As a CIO or CRM leader working for a manufacturing company, there are likely many issues rising to the top of your list as priorities to better manage the volatile supply chain for your business, with items related to ERP system upgrades, demand forecasting changes and applications to leverage the cloud. One area that often does not fall on tech leaders' radars is CRM, despite the huge investments made in CRM and marketing automation systems that enable the sales and marketing teams. So here are four key tactics that a CRM leader can focus on this year with minimal effort and high value that will provide a proactive customer experience, reducing service costs dramatically.
1. Enable order transparency for customers.
As the supply chain volatility escalates with inflation, customers are demanding more transparency on the status of orders and availability of parts, and they want changes in order statuses to be communicated in real time. With manufacturers having multiple systems, such as an e-commerce portal for orders, a back-office ERP system for order processing and a CRM system for notifying the sales team, it becomes extremely difficult to integrate them all and notify customers of orders. To overcome this, here are three simple steps that manufacturers can do immediately.
• Manufacturers can leverage an integration strategy using their current ETL and ESB tools to move all the order status indicators to a CRM system. It can be very helpful to share all the data with sales, channel partners and e-commerce portals in one place.
• Have a strategy for order orchestration in which your system of order records is the ERP software, but the system of engagement is CRM.
• If you are using SAP as the ERP solution and Salesforce CRM as the CRM system, innovative apps like Enosix that offer real-time integrations with SAP can be a game-changer and make this happen with less time and effort.
2. Leverage Web3 for inventory visibility.
As Web3 technologies continue to evolve and move mainstream, blockchain solutions provide a promising way to promote supply chain transparency for the customers. As an example, Walmart leveraged blockchain with its food supply partners to provide ingredient supplies, quality checks and availability issues along with a secure blockchain node that helped in greater order transparency. This would be a great use case for technology leaders to do a proof of concept with blockchain solutions to test order transparency and help internal IT teams learn new solutions. This can pave the way for future growth and morale boosts for IT teams that keep them excited about new innovations.
3. Communicate order status by leveraging marketing automation systems.
One of the least utilized systems for manufacturers is marketing automation systems, which are often just used as funnel sources to capture inquiries and requests. Most marketing automation tools have a journey feature that is capable of sending one-on-one personalized messages to customers based on context and the channel of choice.

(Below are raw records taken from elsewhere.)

{"formula": "(Gd0.875Y0.125)2WO6", "sg": "P212121, no. 19", "case": "chemically disordered alloy", "xc": "r2SCAN", "mixing energy [meV/atom]": 0.4, "interaction parameter [eV per shared site]": 0.018, "net spin moment [μB/atom]": 0.00, "density [g/cm³]": 7.95, "volume above Vegard's law [%]": 0.0}
{"formula": "Pt0.762Ir0.238S2", "sg": "P-3m1, no. 164", "case": "chemically disordered alloy", "xc": "r2SCAN+rVV10", "mixing energy [meV/atom]": -3.2, "interaction parameter [eV per shared site]": -0.053, "net spin moment [μB/atom]": 0.00, "density [g/cm³]": 8.11, "volume above Vegard's law [%]": -3.6}
{"formula": "Ni1.5Mn1.5V2O8", "sg": "Cmce, no. 64", "case": "chemically disordered alloy", "xc": "r2SCAN+U", "mixing energy [meV/atom]": 4.4, "interaction parameter [eV per shared site]": 0.076, "density [g/cm³]": 4.54, "volume above Vegard's law [%]": -0.2}
{"formula": "FeSi0.5Rh0.5", "sg": "Pm-3m", "case": "random alloy", "xc": "r2SCAN", "remark": "The cell didn't keep the structure that is given, since its atoms moved up to 1.6 Å from their sites and it was strained by 10%, so its values are those of a distorted form", "mixing energy [meV/atom]": 62.8, "interaction parameter [eV per shared site]": 0.502, "net spin moment [μB/atom]": 1.42, "density [g/cm³]": 7.95, "volume above Vegard's law [%]": 9.9}
{"formula": "Ni0.333Cu0.667Nb2O6", "sg": "Pbcn, no. 60", "case": "chemically disordered alloy", "xc": "r2SCAN+U", "mixing energy [meV/atom]": 0.8, "interaction parameter [eV per shared site]": 0.031, "net spin moment [μB/atom]": 0.15, "density [g/cm³]": 5.61, "volume above Vegard's law [%]": 0.1}
{"formula": "NbTaFeP (Nb content 25%)", "sg": "Pnma, no. 62", "case": "chemically disordered alloy", "xc": "r2SCAN", "mixing energy [meV/atom]": -0.6, "interaction parameter [eV per shared site]": -0.009, "density [g/cm³]": 10.91, "volume above Vegard's law [%]": 0.0}
{"formula": "Ta0.722V0.278Si2", "sg": "P6222, no. 180", "case": "chemically disordered alloy", "xc": "r2SCAN", "mixing energy [meV/atom]": 16.3, "interaction parameter [eV per shared site]": 0.244, "net spin moment [μB/atom]": 0.00, "density [g/cm³]": 7.99, "volume above Vegard's law [%]": 0.5}
{"formula": "InGaN (In content 25%)", "sg": "P63mc, no. 186", "case": "chemically disordered alloy", "xc": "r2SCAN", "mixing energy [meV/atom]": 36.1, "interaction parameter [eV per shared site]": 0.386, "density [g/cm³]": 6.40, "volume above Vegard's law [%]": -0.1}
{"formula": "CaAl2.5Ga1.5O7", "sg": "C2/c", "case": "random alloy", "xc": "r2SCAN", "mixing energy [meV/atom]": 3.1, "interaction parameter [eV per shared site]": 0.039, "density [g/cm³]": 3.50, "volume above Vegard's law [%]": -0.1}
{"formula": "Sn0.233Y0.767Te", "sg": "Fm-3m, no. 225", "case": "chemically disordered alloy", "xc": "r2SCAN+rVV10", "remark": "The cell didn't keep the structure that is given, since its atoms moved up to 1.5 Å from their sites, so its values are those of a distorted form", "mixing energy [meV/atom]": -16.9, "interaction parameter [eV per shared site]": -0.189, "density [g/cm³]": 6.05, "volume above Vegard's law [%]": 3.8}
{"formula": "YNb0.1Ta0.9O4", "sg": "C2/c, no. 15", "case": "chemically disordered alloy", "xc": "r2SCAN", "mixing energy [meV/atom]": 0.1, "interaction parameter [eV per shared site]": 0.006, "density [g/cm³]": 7.34, "volume above Vegard's law [%]": 0.0}
{"formula": "Re0.75Hf0.25", "sg": "P63/mmc, no. 194", "case": "chemically disordered alloy", "xc": "r2SCAN", "remark": "The cell didn't keep the structure that is given, since the atoms of one kind of site moved 0.42 Å together, its atoms lie 0.40 Å (rms) from their sites and it was strained by 11%, so its values are those of a distorted form", "mixing energy [meV/atom]": -24.2, "interaction parameter [eV per shared site]": -0.129, "density [g/cm³]": 19.11, "volume above Vegard's law [%]": -0.6}
{"formula": "Mo0.733Ta0.267B", "sg": "Cmcm, no. 63", "case": "chemically disordered alloy", "xc": "r2SCAN", "mixing energy [meV/atom]": 0.6, "interaction parameter [eV per shared site]": 0.007, "density [g/cm³]": 10.19, "volume above Vegard's law [%]": 0.0}
{"formula": "Mo3SeTe3", "sg": "R-3, no. 148", "case": "chemically disordered alloy", "xc": "r2SCAN", "mixing energy [meV/atom]": 9.0, "interaction parameter [eV per shared site]": 0.084, "density [g/cm³]": 7.00, "volume above Vegard's law [%]": 0.4}
{"formula": "(V0.75Nb0.25)2GaC", "sg": "P63/mmc, no. 194", "case": "chemically disordered alloy", "xc": "r2SCAN", "mixing energy [meV/atom]": 26.2, "interaction parameter [eV per shared site]": 0.280, "density [g/cm³]": 6.80, "volume above Vegard's law [%]": 0.6}
{"formula": "Ti0.5Sc0.5Rh3", "sg": "Pm-3m", "case": "random alloy", "xc": "r2SCAN", "mixing energy [meV/atom]": 2.9, "interaction parameter [eV per shared site]": 0.046, "density [g/cm³]": 10.26, "volume above Vegard's law [%]": 0.1}
{"formula": "PtTeSe", "sg": "P-3m1, no. 164", "case": "chemically disordered alloy", "xc": "r2SCAN+rVV10", "mixing energy [meV/atom]": 23.5, "interaction parameter [eV per shared site]": 0.141, "density [g/cm³]": 9.60, "volume above Vegard's law [%]": 0.5}
{"formula": "(V0.25Cr0.75)2O3", "sg": "R-3c, no. 167", "case": "chemically disordered alloy", "xc": "r2SCAN+U", "mixing energy [meV/atom]": 5.4, "interaction parameter [eV per shared site]": 0.072, "density [g/cm³]": 5.12, "volume above Vegard's law [%]": 0.1}
{"formula": "Pd0.75Ir0.25F4", "sg": "Fdd2, no. 43", "case": "chemically disordered alloy", "xc": "r2SCAN", "mixing energy [meV/atom]": -8.6, "interaction parameter [eV per shared site]": -0.230, "net spin moment [μB/atom]": 0.05, "density [g/cm³]": 5.39, "volume above Vegard's law [%]": -0.1}
{"formula": "TiMgRh", "sg": "I4/mmm, no. 139", "case": "chemically disordered alloy", "xc": "r2SCAN", "mixing energy [meV/atom]": 94.3, "interaction parameter [eV per shared site]": 0.566, "density [g/cm³]": 5.98, "volume above Vegard's law [%]": 1.2}
{"formula": "InSb0.933N0.067", "sg": "F-43m", "case": "random alloy", "xc": "r2SCAN+rVV10", "mixing energy [meV/atom]": 49.4, "interaction parameter [eV per shared site]": 1.587, "density [g/cm³]": 5.79, "volume above Vegard's law [%]": -0.5}
{"formula": "Ca0.7Sr0.3Ni4O8", "sg": "R-3m, no. 166", "case": "chemically disordered alloy", "xc": "r2SCAN+U", "mixing energy [meV/atom]": 3.2, "interaction parameter [eV per shared site]": 0.197, "net spin moment [μB/atom]": 0.00, "density [g/cm³]": 4.37, "volume above Vegard's law [%]": 0.1}
{"formula": "Cr2.25V0.75Ge", "sg": "Pm-3n", "case": "random alloy", "xc": "r2SCAN", "mixing energy [meV/atom]": -18.4, "interaction parameter [eV per shared site]": -0.131, "net spin moment [μB/atom]": 0.01, "density [g/cm³]": 7.44, "volume above Vegard's law [%]": -1.5}
{"formula": "Al0.867V0.133Sb", "sg": "F-43m, no. 216", "case": "chemically disordered alloy", "xc": "r2SCAN+rVV10", "mixing energy [meV/atom]": 3.5, "interaction parameter [eV per shared site]": 0.060, "net spin moment [μB/atom]": 0.13, "density [g/cm³]": 4.30, "volume above Vegard's law [%]": 0.3}
{"formula": "Sn0.75Mn0.25S", "sg": "Pnma, no. 62", "case": "chemically disordered alloy", "xc": "r2SCAN+rVV10", "remark": "The cell didn't keep the structure that is given, since its atoms moved up to 1.4 Å from their sites, so its values are those of a distorted form", "mixing energy [meV/atom]": 84.5, "interaction parameter [eV per shared site]": 0.901, "net spin moment [μB/atom]": 0.00, "density [g/cm³]": 4.77, "volume above Vegard's law [%]": 4.3}
{"formula": "V0.75Nb0.25B2", "sg": "P6/mmm", "case": "random alloy", "xc": "r2SCAN", "mixing energy [meV/atom]": 27.2, "interaction parameter [eV per shared site]": 0.435, "density [g/cm³]": 5.62, "volume above Vegard's law [%]": 0.8}
{"formula": "GaTeSe (Se content 88.6%)", "sg": "P63/mmc, no. 194", "case": "chemically disordered alloy", "xc": "r2SCAN+rVV10", "mixing energy [meV/atom]": 6.2, "interaction parameter [eV per shared site]": 0.124, "density [g/cm³]": 5.05, "volume above Vegard's law [%]": 0.6}
{"formula": "Sn0.929S0.071O2", "sg": "P42/mnm, no. 136", "case": "chemically disordered alloy", "xc": "r2SCAN", "mixing energy [meV/atom]": -18.9, "interaction parameter [eV per shared site]": -0.854, "density [g/cm³]": 6.59, "volume above Vegard's law [%]": 1.6}
{"formula": "CuAlTe1.5Se0.5", "sg": "I-42d", "case": "random alloy", "xc": "r2SCAN+rVV10", "mixing energy [meV/atom]": 15.5, "interaction parameter [eV per shared site]": 0.165, "density [g/cm³]": 5.22, "volume above Vegard's law [%]": 0.0}
{"formula": "Sc2Te1.875Se1.125", "sg": "Fddd, no. 70", "case": "chemically disordered alloy", "xc": "r2SCAN+rVV10", "mixing energy [meV/atom]": 19.2, "interaction parameter [eV per shared site]": 0.137, "density [g/cm³]": 5.05, "volume above Vegard's law [%]": 0.3}
{"formula": "AlGaN (Al content 25%)", "sg": "P63mc, no. 186", "case": "chemically disordered alloy", "xc": "r2SCAN", "mixing energy [meV/atom]": 3.0, "interaction parameter [eV per shared site]": 0.032, "density [g/cm³]": 5.45, "volume above Vegard's law [%]": 0.0}
{"formula": "(La0.25Bi0.75)2Sn2O7", "sg": "Fd-3m, no. 227", "case": "chemically disordered alloy", "xc": "r2SCAN", "remark": "The cell didn't keep the structure that is given, since the atoms of one kind of site moved 0.29 Å together, so its values are those of a distorted form", "mixing energy [meV/atom]": -15.9, "interaction parameter [eV per shared site]": -0.467, "density [g/cm³]": 7.91, "volume above Vegard's law [%]": 1.8}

With increasing inquiries about orders and the supply chain, instead of sending duplicate messages with ERP and CRM systems, marketing teams should be leveraged to send personalized messages to customers at different stages of orders and for any supply chain changes, thus creating transparency and building trust with customers. The benefits of this could range from saving a lot of time in inquiries to building greater personalized experiences with customers, which could result in significant cost savings.
4. Enable order pickup at drop-ship locations.
One of the trends manufacturers are doing now is allowing customers to pick up orders at multiple locations, like warehouses, partner drop-ship locations and other pickup points, to reduce order backlogs. As a technology leader, here are some strategies that will allow your business to leverage this trend.
• Consider order process orchestration in your CRM systems for drop-ship orders, which will allow your sales and service teams to collaborate on orders right away and provide visibility to your distributor networks.
• Have an integration strategy to allow bidirectional synchronization of orders between CRM and ERP systems to improve order visibility across all departments. Leveraging point-and-click integration solutions on the cloud and changing the system of records from ERP to CRM for specific orders will go a long way toward making this happen.
• Cloud-based apps that are deeply integrated with your cloud-based CRM systems can help make this visibility easy by sharing order data between your CRM and ERP with point-and-click mapping instead of a whole integration approach.
This is a time when CRM leaders should be proactive with the roadmaps and priorities that will help their businesses navigate uncertainty. The whole supply chain crisis can be viewed as a blessing in disguise to test new Web3 technologies and changing mindsets on integration strategy, which will help to align with your digital transformation efforts.